Section 6.06. The Vice Presidents. The Vice President, or, if there be more than one, the Vice Presidents, shall assist the President in the management of the business of the Trust and the implementation of resolutions and orders of the Board of Trustees at such times and in such manner as the President may deem to be advisable. If there be more than one Vice President, the Board of Trustees may designate one of them as Executive Vice President, in which case he shall be first in order of seniority, and may also
grant to others such titles as shall be descriptive of their respective functions or indicative of their relative seniority. The Vice President, or, if there be more than one, the Vice Presidents in their order of seniority as indicated by their titles or as otherwise determined by the Board of Trustees shall, in the absence or disability of the President, exercise the powers and perform the duties of the President; and he or they shall have such other powers and duties as the Board or the President may from time to time prescribe.
Section 6.07. Compliance Officer. The Compliance Officer shall develop and implement written policies and procedures reasonably designed to prevent violation of the federal securities laws by the Trust, including policies and procedures that provide for oversight of compliance by the investment advisers, administrator and transfer agent of the Trust. The Compliance Officer shall report directly to the Board of Trustees, including a majority of the Independent Trustees, which shall determine the compensation, duties and tenure of said officer. The Compliance Officer must provide, at least on an annual basis, a written report to the Board of Trustees addressing the operation of the policies and procedures of the Trust, the investment adviser, administrator and transfer agent of the Trust, any material changes to the policies and procedures recommended as a result of an annual review of the adequacy and effectiveness of the policies and procedures of the Trust, the investment adviser and each material compliance matter that has occurred since the date of the last report. The Compliance Officer must meet separately with the Trust’s Independent Trustees on at least an annual basis. In addition, the Compliance Officer shall perform such other duties as the Board of Trustees, including a majority of the Independent Trustees, may from time to time prescribe.
Section 6.08. The Assistant Vice Presidents. The Assistant Vice President, if any, or, if there be more than one, the Assistant Vice Presidents, shall perform such duties as the Board of Trustees or the President may from time to time prescribe.
Section 6.09. The Secretary. The Secretary shall (a) attend all meetings of the shareholders and the Board of Trustees and record the minutes of all proceedings taken at such meetings, and maintain all documents evidencing trust actions taken by written consent of the shareholders or the Board of Trustees, in a book to be kept for that purpose; and, when required, perform like duties for any committees of the Board; (b) see to it that all notices of meetings of the shareholders and of special meetings of the Board of Trustees are duly given in accordance with these By-Laws or as required by statute; (c) be the custodian of the seal of the Trust, and, when authorized by the Board of Trustees, cause the trust’s seal to be affixed to any document requiring it, and, when so affixed, attested by his signature as Secretary or by the signature of an Assistant Secretary; and (d) perform all other duties incident to the office of a trust secretary and such other duties as the Board of Trustees or the President may from time to time describe.
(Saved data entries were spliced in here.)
First-principles data

Formula, Space group, Case, Method, Result
tetragonal Cs2F4O2Te, I4/mmm, at 4 GPa, HSE06 hybrid DFT, calculated Eg 5.33 eV
hexagonal VS (vanadium monosulfide), P63mc, spins up-up-down-down, WC, density of states within about 0.4 eV of the Fermi energy 0.826 states/eV per atom; largest local spin magnetic moment μ_spin 1.849 Bohr magnetons; E − E(FM start) -0.211 meV per V atom
infinite-layer nickelate GdNiO2, -, -, PET-OMat-S (machine-learned potential), mean atomic volume 12.2 Å³/atom
trigonal S4Se6Sn3Ti2, P3m1, -, HSE06+D3(BJ), calculated minimum direct band gap 0.502 eV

When a neutral Y vacancy in YGaF6 in Fm-3m (32-atom cell, from the pure elements) is calculated with SevenNet-l3i5 (machine-learned potential), the defect formation energy is 19.2 eV.

We ran DFT-PBEsol on a neutral Pt-on-Al antisite in RuPtAl2 in P4/mmm (32-atom cell, from the pure elements) and found that its defect formation energy is 2.4 eV.

When a neutral Ge interstitial in La2ScGe2 in P4/mbm (30-atom cell, from the pure elements) is calculated with DFT (LDA) (remark: doubtful: it includes the strain energy of another functional's geometry), the defect formation energy is -0.8 eV.

When a neutral thallium vacancy (V_Tl) in intermetallic CsLiTlBi in R3m (32-atom supercell, referenced to the pure elements) is calculated with PET-OMat-S+D3(BJ) (machine-learned potential), the defect formation energy is 0.6 eV.

When a neutral aluminum vacancy (V_Al) in Ruddlesden-Popper Al2Gd2SrO7 (48-atom supercell, referenced to the pure elements) is calculated with DFT-PBEsol, the defect formation energy is 12.0 eV.

When neutral antisite aluminum on the copper sublattice (Al_Cu) in intermetallic Ni3CuAl4 in Im-3m (32-atom supercell, referenced to the pure elements) is calculated with DFT (LDA) (remark: doubtful: it includes the strain energy of another functional's geometry), the defect formation energy is 0.9 eV.

When neutral antisite yttrium on the platinum sublattice (Y_Pt) (next to 3 Ga, 1 Pd, 3 Pt and 4 Y) in intermetallic Y2Pt3PdGa2 in P3m1 (32-atom supercell, referenced to the pure elements) is calculated with PET-MAD-S 1.6 (machine-learned potential), the defect formation energy is 2.5 eV.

Section 6.10. The Assistant Secretaries. The Assistant Secretary, if any, or, if there be more than one, the Assistant Secretaries, in the order determined by the Board of Trustees or by the President, shall, in the absence or disability of the Secretary, exercise the powers and perform the duties of the Secretary; and he or they shall perform such other duties as the Board of Trustees, the President or the Secretary may from time to time prescribe.
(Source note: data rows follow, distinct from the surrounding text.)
Computed values

TiNi0.25Cu0.75Si (Pnma), random alloy; r2SCAN meta-GGA; cell volume per atom: 13 Å³/atom
HfCuGe2 (P4/nmm, tetragonal); r2SCAN meta-GGA; cell volume per atom: 16 Å³/atom
CaV0.25Mo0.75O3 (Pnma, orthorhombic), statistically disordered mixed crystal; r2SCAN+U; cell volume per atom: 12 Å³/atom
Hg0.636Pb0.364Te (Cm, monoclinic), statistically disordered mixed crystal; r2SCAN+rVV10 (remark: The cell didn't keep the structure that is given, since its atoms moved up to 2.8 Å from their sites and it was strained by 33%, so its values are those of a distorted form; The semilocal gap was 0.11 eV narrower at other k-points than at the end members' valleys, so the gap is too wide by about that); cell volume per atom: 34 Å³/atom
Ga0.867Mn0.133Sb (F-43m, cubic), statistically disordered mixed crystal; r2SCAN+rVV10; cell volume per atom: 29 Å³/atom
2H-WSe2; r2SCAN+rVV10; cell volume per atom: 21 Å³/atom [expt.: volume = 20.26 Å³/atom (diffraction)]
Cu2CdSiSe2.5S1.5 (Pmn2_1, orthorhombic), statistically disordered mixed crystal; r2SCAN meta-GGA; cell volume per atom: 21 Å³/atom
Hf6N5 (C2/m, monoclinic); r2SCAN meta-GGA; cell volume per atom: 13 Å³/atom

According to r2SCAN meta-GGA, tetragonal Ti4Pd4Zn in I4/mmm has an intraband plasma frequency of 2.66 eV, a square root of the mean-square Fermi velocity of 2.33 ×10⁵ m/s, a ρ·λ of 17.7 ×10⁻¹⁶ Ω m², a minimum plasma frequency of 2.44 eV, a maximum Drude plasma frequency of 2.76 eV and a ρλ product along the best axis of 16.7 ×10⁻¹⁶ Ω m². According to r2SCAN meta-GGA, orthorhombic BaCaAg in Pmm2 has an intraband plasma frequency of 2.50 eV, a square root of the mean-square Fermi velocity of 3.67 ×10⁵ m/s, a ρ·λ of 31.4 ×10⁻¹⁶ Ω m², a minimum plasma frequency of 2.33 eV, a maximum Drude plasma frequency of 2.67 eV and a ρλ product along the best axis of 28.6 ×10⁻¹⁶ Ω m². According to r2SCAN meta-GGA, TiMoB4 in Immm has an intraband plasma frequency of 6.29 eV, a square root of the mean-square Fermi velocity of 6.59 ×10⁵ m/s, a ρ·λ of 8.46 ×10⁻¹⁶ Ω m², a minimum plasma frequency of 5.57 eV, a maximum Drude plasma frequency of 6.71 eV and a ρλ product along the best axis of 7.24 ×10⁻¹⁶ Ω m². At the r2SCAN+rVV10 level, rhombohedral AuSbTe2 in R-3m shows an intraband plasma frequency of 6.69 eV, a square root of the mean-square Fermi velocity of 12.1 ×10⁵ m/s, a ρ·λ of 13.6 ×10⁻¹⁶ Ω m², a minimum plasma frequency of 6.59 eV, a maximum Drude plasma frequency of 6.90 eV and a ρλ product along the best axis of 13.0 ×10⁻¹⁶ Ω m². According to r2SCAN meta-GGA, Mg5Pd2In5 in C2/m has an intraband plasma frequency of 5.85 eV, a square root of the mean-square Fermi velocity of 9.09 ×10⁵ m/s, a ρ·λ of 13.8 ×10⁻¹⁶ Ω m², a minimum plasma frequency of 4.59 eV, a maximum Drude plasma frequency of 6.50 eV and a ρλ product along the best axis of 11.8 ×10⁻¹⁶ Ω m². According to r2SCAN meta-GGA, Y4Ag3Sn in I4/mmm has an intraband plasma frequency of 3.09 eV, a square root of the mean-square Fermi velocity of 3.85 ×10⁵ m/s, a ρ·λ of 20.9 ×10⁻¹⁶ Ω m², a minimum plasma frequency of 2.87 eV, a maximum Drude plasma frequency of 3.49 eV and a ρλ product along the best axis of 17.0 ×10⁻¹⁶ Ω m². According to r2SCAN meta-GGA, LaPtAlSi2 in I4mm has an intraband plasma frequency of 4.71 eV, a square root of the mean-square Fermi velocity of 6.77 ×10⁵ m/s, a ρ·λ of 16.4 ×10⁻¹⁶ Ω m², a minimum plasma frequency of 3.71 eV, a maximum Drude plasma frequency of 5.13 eV and a ρλ product along the best axis of 13.9 ×10⁻¹⁶ Ω m². At the r2SCAN meta-GGA level, Cu2Au2Zn in C2/m shows an intraband plasma frequency of 8.57 eV, a square root of the mean-square Fermi velocity of 12.0 ×10⁵ m/s, a ρ·λ of 8.13 ×10⁻¹⁶ Ω m², a minimum plasma frequency of 8.52 eV, a maximum Drude plasma frequency of 8.62 eV and a ρλ product along the best axis of 7.78 ×10⁻¹⁶ Ω m². At the r2SCAN meta-GGA level, Sr2MgAu4Sn3 in P-4m2 shows an intraband plasma frequency of 4.71 eV, a square root of the mean-square Fermi velocity of 7.01 ×10⁵ m/s, a ρ·λ of 16.9 ×10⁻¹⁶ Ω m², a minimum plasma frequency of 4.50 eV, a maximum Drude plasma frequency of 4.81 eV and a ρλ product along the best axis of 15.6 ×10⁻¹⁶ Ω m². According to r2SCAN meta-GGA, tetragonal Ti5Fe4In in P4/mmm has an intraband plasma frequency of 3.94 eV, a square root of the mean-square Fermi velocity of 3.54 ×10⁵ m/s, a ρ·λ of 13.9 ×10⁻¹⁶ Ω m², a minimum plasma frequency of 2.96 eV, a maximum Drude plasma frequency of 4.34 eV and a ρλ product along the best axis of 11.5 ×10⁻¹⁶ Ω m². According to r2SCAN meta-GGA, YScZn2 in Fm-3m has an intraband plasma frequency of 4.20 eV, a square root of the mean-square Fermi velocity of 4.08 ×10⁵ m/s and a ρ·λ of 12.2 ×10⁻¹⁶ Ω m². At the r2SCAN meta-GGA level, monoclinic Ba2In2Sn2As in C2/m shows an intraband plasma frequency of 3.18 eV, a square root of the mean-square Fermi velocity of 7.60 ×10⁵ m/s, a ρ·λ of 39.2 ×10⁻¹⁶ Ω m², a minimum plasma frequency of 0.94 eV, a maximum Drude plasma frequency of 3.89 eV and a ρλ product along the best axis of 26.7 ×10⁻¹⁶ Ω m².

Section 6.11. The Treasurer. The Treasurer shall (a) see to it that all monies, securities and other valuable effects of the Trust are deposited in its name and for its account with such custodians and depositories as may be designated by the Board of Trustees; (b) keep full and accurate accounts of receipts and disbursements and revenues and expenses in books belonging to the Trust; (c) render to the President and the Board of Trustees, at meetings or whenever they may require it, an account of the financial condition of the Trust; and (d) perform all other duties incident to the office of a treasurer and such other duties as the Board of Trustees or the President may from time to time prescribe.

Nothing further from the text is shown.